Data Blind Labor Markets
Rise of the gig economy reduces responsibility from capitalistic entities while capturing great amounts of power. This “power” is primarily in the form of data of individuals working on gig economy platforms. The average gig economy worker today — has no less bargaining power, workplace benefits, minimum wages or a safety net in the event that the platform they rely on decides to boot them out. In the informal sector, there is no accountability for wages; leading towards wage inefficiency for the nation’s poorest. In the absence of data interoperability, they do not even have the means to transfer records of the quality of their work to a third party platform. This data could be historic records of their economic interactions, the frequency and efficiency of their work or reviews provided by customers. Absence of data ownership in the 21st century is a remnant of the absence of sovereign rights back in the 17th and 18th. Unfortunately, regulators and policy makers have not caught up to that reality yet.
What The Future Holds
Aadhaar, despite its criticisms around privacy and technical flaws, is a 21st century miracle in its ability to bring a meaningful demographic identity to Indians. It is a foundational layer on top of which new applications can be built if we create an open-data graph. For instance, information of an individual’s education and history of gig based economic interactions could be clubbed to accelerate credit scoring. Using word vectors and geographic matching could enable individuals to find relevant jobs around them for the relevant skill-sets they hold. More importantly, clubbing identity with economic interactions gives a model to map out alternative credit systems that may improvise how subsidies and competitive bidding in India works today. As commercial entities plug into the system, we will be able to track wage changes in India at a quarterly level (vs the 5 year gap there is now) and predict the changing requirements of labor markets accurately enough for educational institutions to make changes in their curriculum.
Our research will source data from over 50+ legislators, CEOs and media personnel and close to 4000 gig economy labourers across 8 cities. We hope to collect and curate information from platforms across the spectrum — formal and informal, to get a holistic view on the gig economy today and its inefficiencies.

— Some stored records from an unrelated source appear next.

First-principles data

dissociative electron attachment to gas-phase MoO2HCl yielding MoO2Cl⁻ + H by CCSD(T)//ωB97X-D3(BJ) (remark: not checked against measurements; some of this molecule's thresholds have a large triples correction; a ground state's spin is unsure) → thermochemical reaction threshold ΔE(0 K) 0.57 eV
CH2NH_ad → CHNH_ad + H_ad on PtSi (011) (Si-terminated, axes b < a < c) by r²SCAN+rVV10//rev-vdW-DF2 (remark: not checked against measurements) → ΔE_r (each adsorbed species calculated separately) 0.33 eV
amorphous In-Ga-Zn oxide (In:Ga:Zn = 2:1:3), O atom (bonded to 1 In, 1 Ga and 1 Zn; 2.57 Å from the defect) at interstitial H (charge -1; as H on metal; nearest metals Ga at 1.7 Å, Zn at 2.0 Å, Zn at 2.4 Å, Zn at 2.8 Å and Zn at 3.2 Å) by LAK on r²SCAN geometries (remark: such values missed their lab check; a learned potential made the glass; usually not the lowest form at this charge) → ¹⁷O quadrupole coupling constant (C_Q) 3.54 MHz
SiClN(C(CH3)(NCH(CH3)2))(CH(CH3)2) adsorbed on the (100) surface of CoSi terminated by both Co and Si by rev-vdW-DF2 → net QTAIM charge on the adsorbate -0.16 e, change in work function due to adsorption of one adsorbate per 1.56 nm² -1.09 eV, top harmonic vibrational frequency of the adsorbed species 3091 cm⁻¹
amorphous indium gallium zinc oxide with an atomic ratio of In:Ga:Zn = 5:1:3, O atom (bonded to 2 In and 1 Zn; to 1 In and 2 Zn without the defect; 2.85 Å from the defect) at interstitial H (charge -1; as a hydroxyl; nearest metals Zn at 2.4 Å, In at 2.6 Å, Zn at 2.6 Å, In at 2.7 Å and Zn at 2.9 Å) by HSE06 on r²SCAN geometries (remark: such values missed their lab check; a learned potential made the glass; it may ionize in a larger cell; metals trap two of the electrons, and in HSE06 such forms are almost never as stable as charge +1; includes a lasting rearrangement of the glass) → ¹⁷O quadrupole coupling constant (C_Q) -4.20 MHz
cleavage of hydrogen from surface-bound (CH3)3CNH2, with (CH3)3CNH and H both staying adsorbed, on tetragonal MoSi2(112) terminated by silicon by RPBE//rev-vdW-DF2 (remark: not checked against measurements) → ΔE_r (each adsorbed species calculated separately) -0.40 eV
the aqueous equilibrium [Ti(OH)4(H2O)2] + C6H6O ⇌ [Ti(C6H5O)(OH)3(H2O)] + 2 H2O, ligand, in any protonation state: phenolate by DLPNO-CCSD(T)/CBS//B3LYP-D4 plus ωB97M-V/SMD solvation with no outer waters (remark: not checked against measurements, and ωB97M-V/SMD's mean absolute error on binding constants is 8.1 log units) → decadic logarithm of K_eq at 25 °C 2.8
the gas-phase reaction Rh(Me-amd)(C2H4)2 → Rh(C2H4)2 + Me-amd, Me-amd: N,N'-dimethylacetamidinato by ωB97M-V//PBE0-D3(BJ) (remark: not checked against measurements; unsure, as CCSD(T) disagrees) → ΔH_diss(298 K) of the bond 304.5 kJ/mol, reaction Gibbs free energy at 298 K and 1 bar 249 kJ/mol, reaction Gibbs free energy at 500 K and 1 bar 209 kJ/mol, reaction Gibbs free energy at 700 K and 1 bar 170 kJ/mol
dissociation of adsorbed N2H4 into adsorbed NH2NH and H on CH2CHCH2-precovered Rh(111) (2.0 CH2CHCH2 per nm²), in-plane cell area 1.01 nm² by RPBE//rev-vdW-DF2 (remark: not checked against measurements) → ΔE_r (each adsorbed species calculated separately) -0.14 eV
Ag in place of one Ni atom 0.7 Å below the Ni-terminated δ-Ni2Si(100) surface, axes b < a < c, Ag relaxes off the site by r²SCAN+rVV10 on rescaled rev-vdW-DF2 geometries (remark: the same calculation in rev-vdW-DF2 missed its lab check on pure metals; the clean slab may be magnetic) → substitution energy of Ag for Ni relative to solid Ag and ferromagnetic bulk Ni 0.80 eV
bare monoclinic ZrO2(-111), Cl atom (bonded to Zr of the surface) of reacted Si2Cl6 (split into Cl4Si2 (on O and Zr) and 2 × Cl (on Zr)), coverage 0.75 per nm² by r²SCAN ΔSCF on r²SCAN+rVV10 geometries (remark: not checked against measurements; other products may be lower) → E_B(Cl 2p3/2) − E_B(Cl 2p3/2, Cl bonded to Si in Si2Cl6 gas) -3.45 eV, initial-state contribution to the Cl 2p3/2 core-level shift relative to Cl bonded to Si in gas-phase Si2Cl6 -1.95 eV, electronic relaxation part of the chlorine 2p3/2 XPS shift, referenced to Cl attached to Si in Si2Cl6 vapour -1.50 eV
EtCp + O → cyclo[C(CHCH3)CHCHCHCH] + OH (all species adsorbed on Ru(0001)) by harmonic transition-state theory on rev-vdW-DF2 (remark: this method missed its lab check on barriers) → log10(k_f/s⁻¹) at 200 °C, per site at unit coverages 0.6, log10(k_f/s⁻¹) at 300 °C, per site at unit coverages 2.8, log10(k_f/s⁻¹) at 400 °C, per site at unit coverages 4.3, lg(k_rev/s⁻¹) at 300 °C, site-normalised, unit coverages 3.5
C (Fd-3m), Sn on C's site, charge 0, atom: C with 4 C at 1.54 to 1.57 Å, 3.0 Å from the defect by HSE06 ΔSCF on r²SCAN geometries (remark: such values missed their lab check) → C 1s core-level shift (CLS) referenced to the ideal bulk crystal 0.12 eV
short-circuited NiSi2(111)/Al0.75Sc0.25N(0001)/NiSi2(111) capacitor with a wurtzite film and Si-terminated electrodes, 8 cation planes thick, ordered alloy with zigzag chains of the rarer cation, fluorite-type NiSi2 strained to fit the film, abrupt single-domain model by LDA on r²SCAN+rVV10 geometries (remark: not checked against measurements) → internal electric field along the film normal (positive along the polarization) -0.7 MV/cm
(101) surface of α-cristobalite SiO2 with 4.9 F/nm², surface area of 1.63 nm² per cell by r²SCAN+rVV10 → valence band maximum of the slab's upper half relative to vacuum -9.39 eV, E_LUMO − E_vac for the upper half of the slab -2.32 eV
interstitially incorporated Ti in amorphous Ta50Si20N30, initially placed in the largest voids and relaxed, averaged over sites by DFT-r2SCAN (remark: a learned potential made the glass) → Bader charge of Ti at its equilibrium site 1.43 e, Bader volume of Ti at rest 9.6 Å^3, magnetic moment of Ti at its equilibrium site 0.0 μ_B, nearest-neighbour distance from Ti at its equilibrium position 2.03 Å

When completed, it will be the largest research effort focused on the gig economy so far in India. Our aspiration is to use models developed from it to empower a new generation of platforms focused on skills, jobs, education and finance. This will be used to develop a gig economy oriented data platform with skill identity as an authentication mechanism. The end user will own their data letting and be able to keep a record of their skill related transactions. There are challenges with this approach. For one, it requires a heavy amount of transparency. Secondly, it will require buy-ins from stakeholders across the spectrum (policy makers, institutions, industry stalwarts and the average worker) and thirdly, there will be concerns around data-privacy. We hope to find solutions for each of these challenges over the course of the year.
If this research piques your interest, drop us a message through email@example.com.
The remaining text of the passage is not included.